When a new object is created via the NEW_OBJECT opcode, the gc_alloc function:

  1. Computes the total size needed (header plus space for all Value fields).
  2. Allocates memory using malloc and initializes:
  3. The mark flag (marked = 0).
  4. The field count.
  5. All fields are initialized to a default value (e.g., an integer 0).
  6. Inserts the new object at the head of the gc_objects linked list.
  7. Increases the total_allocated counter.
  8. Returns a pointer to the new object, which is then wrapped in a Value of type VAL_OBJ.

4. Mark Phase

Purpose:

To identify all objects that are still in use (reachable) by marking them.

Process:

  • Starting from Roots:
    The GC scans all roots—primarily the VM’s operand stack (via gc_mark_roots).
  • Marking Objects:
    For each Value on the stack:
  • If the value is of type VAL_OBJ, gc_mark_value calls gc_mark on the object.
  • gc_mark sets the object's marked flag to 1 and recursively marks any other objects referenced in its fields.

Figure 2. Mark Phase Flow

        +-----------------+
        |   VM Stack      |
        +-----------------+
     For each Value on the stack
      If Value is VAL_OBJ ---> gc_mark_value()
         gc_mark(GCObject*)
    +-----------+-----------+
    |                       |
    ▼                       ▼
Mark object as reached   For each field:
 (set marked = 1)         If field is VAL_OBJ → Recursively mark

5. Sweep Phase

Purpose:

To reclaim memory by freeing objects that were not marked as reachable.

Process:

  • Traverse the Global List:
    The gc_sweep function iterates over the gc_objects list using a pointer-to-pointer technique.
  • Free Unmarked Objects:
    For each object:
  • If the marked flag is 0, it is considered unreachable and is freed.
  • The total_allocated counter is reduced by the size of the freed object.
  • Reset Marked Flag:
    For surviving objects, the mark flag is cleared (set back to 0) in preparation for the next GC cycle.

6. GC Cycle (gc_collect)

The function gc_collect ties together the mark and sweep phases:

  1. Mark:
    gc_mark_roots(stack, top) is called to mark all objects reachable from the VM’s current stack.

  2. Sweep:
    gc_sweep() is executed to free all unmarked objects and reset marks on survivors.

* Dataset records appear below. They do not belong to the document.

In place of calculations or measurements, all entries below give a machine-learned model's estimate of what the named method would yield. Some random noise has been added.

The table lists the ML-r²SCAN dopant segregation energy for the In_Si substitutional defect at the interface that Si(001) forms with Ba0.8La0.2O1.1 (remark: an idealized interface; a learned potential made the glass) as -0.67 eV.
Applied to a single Cl interstitial at the interface of Si(111) with an overlayer of WGe2 (remark: an idealized interface), ML-r²SCAN gives the segregation energy as -3.38 eV.
The ML-r²SCAN value of the energy of segregation (dopant at the optimal interface site minus dopant in the semiconductor) for Al at an interstitial site in the interfacial region of V3Ge/Si(110) (remark: an idealized interface) is -2.67 eV.
Evaluating the pairing energy for neutral defects (> 0 is attractive) for Br on As's site next to Fe on Ga's site in CuAu-I ordered InGaAs2 (P-4m2, an ordered alloy) with ML-HSE gives 0.3 eV.
Estimated bulk-to-interface transfer energy (dopant energy at the best interface site minus that in the semiconductor) for the B-on-Si substitution at the Si(110) face beneath a layer of HfZn2 (remark: an idealized interface) (ML-r²SCAN): -0.9 eV.
Evaluating the pairing energy (positive if bound) for neutral pair from neutral constituents for a pair made of cobalt at an interstitial site and scandium at an interstitial site (Co_i–Sc_i) in θ-Al2O3 with ML-HSE gives about 1.0 eV.
Based on ML-HSE, the binding energy E$_b$ (positive = bound) for neutral defects for a complex of an Ag-for-Si substitution and an interstitial Mn atom in zinc-blende Si$_{0.5}$Ge$_{0.5}$ (long-range-ordered alloy) is estimated at 1.73 eV.
ML-HSE puts the binding energy (positive if they attract) (between neutral defects) for a pair made of a vanadium atom occupying a Si lattice site and a P atom occupying a Si lattice site in zinc-blende SiGe (ordered arrangement of the alloy atoms) at 0.7 eV.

This cycle is typically triggered in the NEW_OBJECT opcode when total_allocated exceeds gc_threshold.


Summary

The garbage collector in this VM uses a mark-and-sweep strategy:

  • Mark Phase:
  • Traverses the root set (the VM stack).
  • Recursively marks all reachable objects.
  • Sweep Phase:
  • Iterates over all allocated objects.
  • Frees any object that was not marked.
  • Resets the mark flag for objects that survive.